In a large mausoleum on Tiananmen Square, Beijing, lies a crystal sarcophagus containing the mortal remains of Mao Zedong. Every day, masses of Chinese citizens line up on this largest of the world’s public squares to view and pay tribute to him. An immense, framed portrait of Mao gazes beatifically upon them from the high walls of the once Forbidden City, a palace fortress at the edge of the square. A few years ago, I too had arrived hoping for a glimpse of the man—the spectacle of Mao’s refrigerated body held for me nearly as much morbid fascination as my interest in his legacy and place in the Chinese imagination.

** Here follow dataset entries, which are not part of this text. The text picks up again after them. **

formula	symmetry	case	method	remark	result
Ru₂CoAg	#156	-	r2SCAN	-	average DOS within approximately ±0.2 eV of the Fermi level 0.821 states/eV per atom; average electron speed at the Fermi level 4.038 10⁵ m/s; spin polarization near the Fermi level -0.25 %; G_VRH 77.29 GPa; modulus of elasticity (Hill average) 205.3 GPa; second-order elastic constant C11 352.9 GPa
LaTlSeTe	#160	-	HSE06	-	formation energy -1.5 eV/atom
In₆Ga₂TeSe₅S₂	#8	-	r2SCAN+D3(BJ)	doubtful: it includes the strain energy of another functional's geometry	formation energy -0.6 eV/atom
Hf₂Nb₁₆C₁₅	#1	dopants on mutually distant sites	PET-OMAD-S (machine-learned potential)	-	defect–defect interaction energy (negative if attractive) 0.064 eV
MgTaRh2	P4/mmm	(110) surface, 10.7 Å film	rev-vdW-DF2	-	vacuum work function 4.6 eV
ZnSiO3	Ibam	Ga substituting for Si, 1 in 8	r2SCAN	-	theoretical widest band gap in the vicinity of the Fermi level 3.701 eV; theoretical energy gap between occupied and unoccupied states 0.184 eV
FeCo₅Al₆	#65	neutral antisite iron on the cobalt sublattice (site 2 of 3), supercell size: 36 atoms	r2SCAN	-	average DOS within approximately ±0.4 eV of the Fermi level 0.370 states/eV per atom
MgRh3Zn2O8	R-3m	neutral O vacancy (next to 3 Rh and 1 Zn), 28-atom cell, from the pure elements	SevenNet-l3i5 (machine-learned potential)	-	ΔEf 3.0 eV
SrSnO3	Cmcm	Bi substituting for Sn, 1 in 6	HSE06	doubtful: it includes the strain energy of another functional's geometry	energy of substitution 3.1 eV
La₄RhPd	#124	(101) surface, 4.7-Å-thick slab	PBEsol	-	average DOS within approximately ±0.2 eV of the Fermi level 1.151 states/eV per atom
ScNi4Au	F-43m	-	LDA	-	average DOS within approximately ±0.4 eV of the Fermi level 1.082 states/eV per atom
ScNbSi	#139	neutral silicon-site vacancy, 30-atom supercell, referenced to the pure elements	r2SCAN+rVV10	doubtful: it includes the strain energy of another functional's geometry	ΔEf 3.2 eV
CuIn₂AsTe₂	#22	-	HSE06	-	theoretical VBM–CBM gap 0.6 eV
Pd₃In	#221	substitutional cobalt on the palladium site, 1 out of 24	PBEsol	-	energy of substitution 1.0 eV
CdCl2-type CoCl₂	#166	2D form, 1-layer-thick film	PBEsol+DMFT	-	maximum PM-phase persistent d-shell moment 2.876 μ_B; max. d-shell μ_inst 2.898 μ_B
TaPd₇	#12	neutral palladium-site vacancy (next to 12 Pd), Pd-rich limit, 32-atom supercell	PBEsol	-	ΔEf 1.7 eV
Pb5CdS6	C2/m	(010) surface, 12.3 Å film	r2SCAN	-	ionisation energy 4.8 eV
Mg₂B	#12	(010) surface, 9.4-Å-thick slab	LDA	doubtful	average DOS within approximately ±0.2 eV of the Fermi level 0.330 states/eV per atom
HfNb2P	Cmcm	Zr substituting for Hf, 1 in 6	vdW-DF2	doubtful: it includes the strain energy of another functional's geometry	energy of substitution -0.1 eV
CdBiO3	R3	-	evGW0@PBEsol	-	theoretical VBM–CBM gap 1.8 eV
NbW₄Mo	#156	(11-20) surface, 6.7-Å-thick slab	PBEsol	doubtful	average DOS within approximately ±0.2 eV of the Fermi level 0.877 states/eV per atom
Mg₃Pd₃Ga₂	#63	(010) surface, 9.9-Å-thick slab	r2SCAN	-	mean NN distance 2.601 Å; extent of the slab's atomic coordinates along the surface normal 8.579 Å; smallest interatomic separation 2.464 Å
Ti₃SnN	#63	substitutional molybdenum on the titanium site (15-fold site), 1 out of 18	PBEsol	-	average DOS within approximately ±0.4 eV of the Fermi level 0.635 states/eV per atom
BaCaZn	#129	(101) surface, 11.1-Å-thick slab	r2SCAN	-	surface energy 0.6 J m⁻²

As it happened, the mausoleum was closed for renovation. Disappointed, I mused that perhaps the real reason for closing the mausoleum was to hide the evidence that Mao had been turning in his grave of late: watching China grind from feudalism to communism to capitalism in a mere half century cannot be good for his repose. If “communism” means a classless society with a centrally planned economy in which the state owns the primary means of production, then poor old Mao—as the man who fought for it, forged it, and upheld it for decades—became irrelevant long ago. And though the frozen Mao may still be revered, the pulse of China throbs now to a different beat.
For some years now, the zeitgeist in China has been closer to what Deng Xiaoping, a successor to Mao, neatly voiced in 1993: “To get rich is glorious.” And today it seems that the only thing still communist about China is the name of the party that continues to rule it with an iron hand; for while China’s communist leaders have embraced capitalism with an astonishing zeal, they have not allowed the free flow of ideas and information within China. Ordinary citizens are actively kept in the dark even about the 1989 protests in Tiananmen Square. As I stood on the square, among the crowds of locals and holiday makers, flying kites or striking “I was there!” poses in front of Mao’s portrait, it struck me that most of the people around me—and most Chinese nationals under the age of 35—do not even know about the event that transpired there.